> Aim of the exercise
According to the text about Houston's light rail expansion, by what margin did residents approve the transportation plan's five light rail corridors in 2003?

===== Text under study

Houston Metro is close to signing contracts on four new rail linesHouston Light Rail Network

Houston, which currently operates one light rail line along its Main Street corridor, has been planning for a large expansion over the past several years, and it is close to beginning construction on four new lines, all of which will open by 2012. The corridors, summarized in the schematic map to the right, will connect downtown Houston to the northern, eastern, and southeastern sides of the city, as well as provide a connector within the Uptown neighborhood. The University line, which will connect the existing 7.5-mile Main Street line to the Uptown line, will begin construction later as it is still in the design stage after years of conflict over its precise alignment. All together, the planned corridors will add 30.2 miles of light rail to the city.

The Metro Solutions Plan, which guides transit development in Houston, estimated last year that the lines will cost a total of $2.6 billion to build, though the contract which is likely to be finalized over the next few days with Parsons Transportation Group will clarify construction costs for the system.

Residents of Houston approved the transportation plan’s five light rail corridors in 2003 by a 52 to 48% margin, but by 2005, facing increasing problems guaranteeing funding from the federal government, the city decided to transform plans for some of the lines to light rail-ready bus rapid transit corridors. Former House Majority Leader Tom Delay (R-TX), from Houston, was an especially strident critic of light rail and single-handedly cut off Federal Transit Authority funding for rail to the city. In 2007, after Mr. Delay’s dramatic fall from power and the takeover of Congress by more transit-friendly Democrats, Metro reversed its decision, deciding finally that building light rail from the start would make the most sense.

Houston’s new push for light rail is good news for the United States’ fourth-largest city, with 2.2 million inhabitants in the city itself and 5.6 million in the metro area. Its Main Street corridor has been incredibly successful, with the second-highest light rail ridership per mile in the country after Boston’s Green Line, serving about 40,000 riders a day overall. Further corridors, especially those connecting to the University of Houston and to the very popular Uptown area, will likely be equally popular.

==========
===== Given information

First-principles data

amorphous InGaZnO_x (In/Ga/Zn molar ratio 3/1/1), O atom (bonded to 3 In and 1 Zn; 3.09 Å from the defect) at an O vacancy holding two H (charge 0; as two H on metals; the missing O was bonded to 3 In; nearest metals In at 2.0 Å, In at 2.2 Å, In at 2.5 Å, Zn at 2.6 Å and In at 3.6 Å) by r2SCAN (remark: not checked against measurements; a learned potential made the glass; with the core hole its sign may differ) -> initial-state O 1s binding-energy shift (relative to its element's mean in the defect-free film) -0.75 eV, initial-state O 1s binding-energy shift (relative to the same atom without the defect) -0.01 eV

Simulation summary

crystal & space group & theory & wavenumber of the most intense infrared band (HSE06) [cm⁻¹] & IR intensity of the strongest mode (HSE06) [km/mol per formula unit] & HSE06 total integrated infrared absorption intensity per unit volume [km/mol per Å³] & fraction of the total IR intensity in the strongest line (HSE06) [%] & highest Γ-point phonon frequency without LO–TO splitting (HSE06) [cm⁻¹] \\
\hline
CuMg$_{14}$CdO$_{16}$ & #47 & DFT-HSE06 & 357 & 5349 & 63.64 & 27 & 648 \\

First-principles data

NaBaAgSnSe4 [#82] by optB88-vdW -> calculated smallest direct gap 1.222 eV
Sr2ZnO3 [#15], (001) surface plane, 11.8 Å film by HSE06 -> calculated smallest direct gap 3.580 eV
Cd3ZnSTe3 [#160], (11-20) surface plane, 4.4 Å film by HSE12 -> calculated smallest direct gap 3.176 eV
okayamalite (Ca2B2SiO7), (100) surface plane, 3.5 Å film by GW (G0W0 from r²SCAN) (remark: doubtful) -> calculated smallest direct gap 7.426 eV
Ba2MgF6 [#164] by HSE12+SOC -> calculated smallest direct gap 10.33 eV, hole mass (harmonic mean over directions) 1.631 m_e
MgHg2S3 [#44], (010) surface plane, 12.3 Å film by LDA -> calculated smallest direct gap 1.075 eV
Na2BaSiSe4 [I-42m], (100) surface, 11.1 Å film by HSE12s -> calculated smallest direct gap 3.086 eV
MgCdSSe [#6], (010) surface plane, 10.4 Å film by HSE06 -> calculated smallest direct gap 3.092 eV
yttrium fluoroselenide [#129] by HSE06 -> calculated smallest direct gap 1.806 eV, hole mass (harmonic mean over directions) 0.427 m_e
SnHgS2 [P-1], (001) surface, 9.2 Å film by HSEsol -> calculated smallest direct gap 1.300 eV
InGa2AlO6 [#148] by HSE03 -> calculated smallest direct gap 4.436 eV, hole mass (harmonic mean over directions) 1.732 m_e
LaGaSe2 [#26], (010) surface plane, 11.6 Å film by r2SCAN -> calculated smallest direct gap 1.259 eV
YHBrI [#186], sheet, 3 layers by r²SCAN+rVV10 -> calculated smallest direct gap 3.537 eV
WTiO4 [#18], (010) surface plane, 9.9 Å film by HSE06 -> calculated smallest direct gap 1.388 eV
tetragonal silver cadmium iodide [#121] by HISS -> calculated smallest direct gap 3.387 eV
lanthanum yttrium oxide [#148] by SG4 -> calculated smallest direct gap 4.374 eV
Cd4ZnS4Te [Imm2], (100) surface, 8.3 Å film by HSE06 -> calculated smallest direct gap 1.759 eV
cesium magnesium bromide [#194], (10-10) surface plane, 19.6 Å film by WC -> calculated smallest direct gap 4.111 eV
Ag4SiSe4 [#8], (010) surface plane, 17.6 Å film by HISS -> calculated smallest direct gap 1.342 eV
bismuth cobaltite [#62], (001) surface plane, 10.6 Å film by HSE06 -> calculated smallest direct gap 1.700 eV
ScIrO4 [#14] by HISS+SOC (remark: doubtful) -> calculated smallest direct gap 1.403 eV
CaHgBr2 [R-3m], (11-20) surface, 10.4 Å film by HSE06 -> calculated smallest direct gap 3.612 eV
ordered GeSe0.5Te0.5 [#8], (010) surface plane, 6.1 Å film by GW (G0W0 from PBE) -> calculated smallest direct gap 1.675 eV
InGa2P3 [C2], (100) surface, 5.9 Å film by r²SCAN+D3(BJ)-ATM+SOC -> calculated smallest direct gap 0.850 eV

==========

> Response area
52 to 48%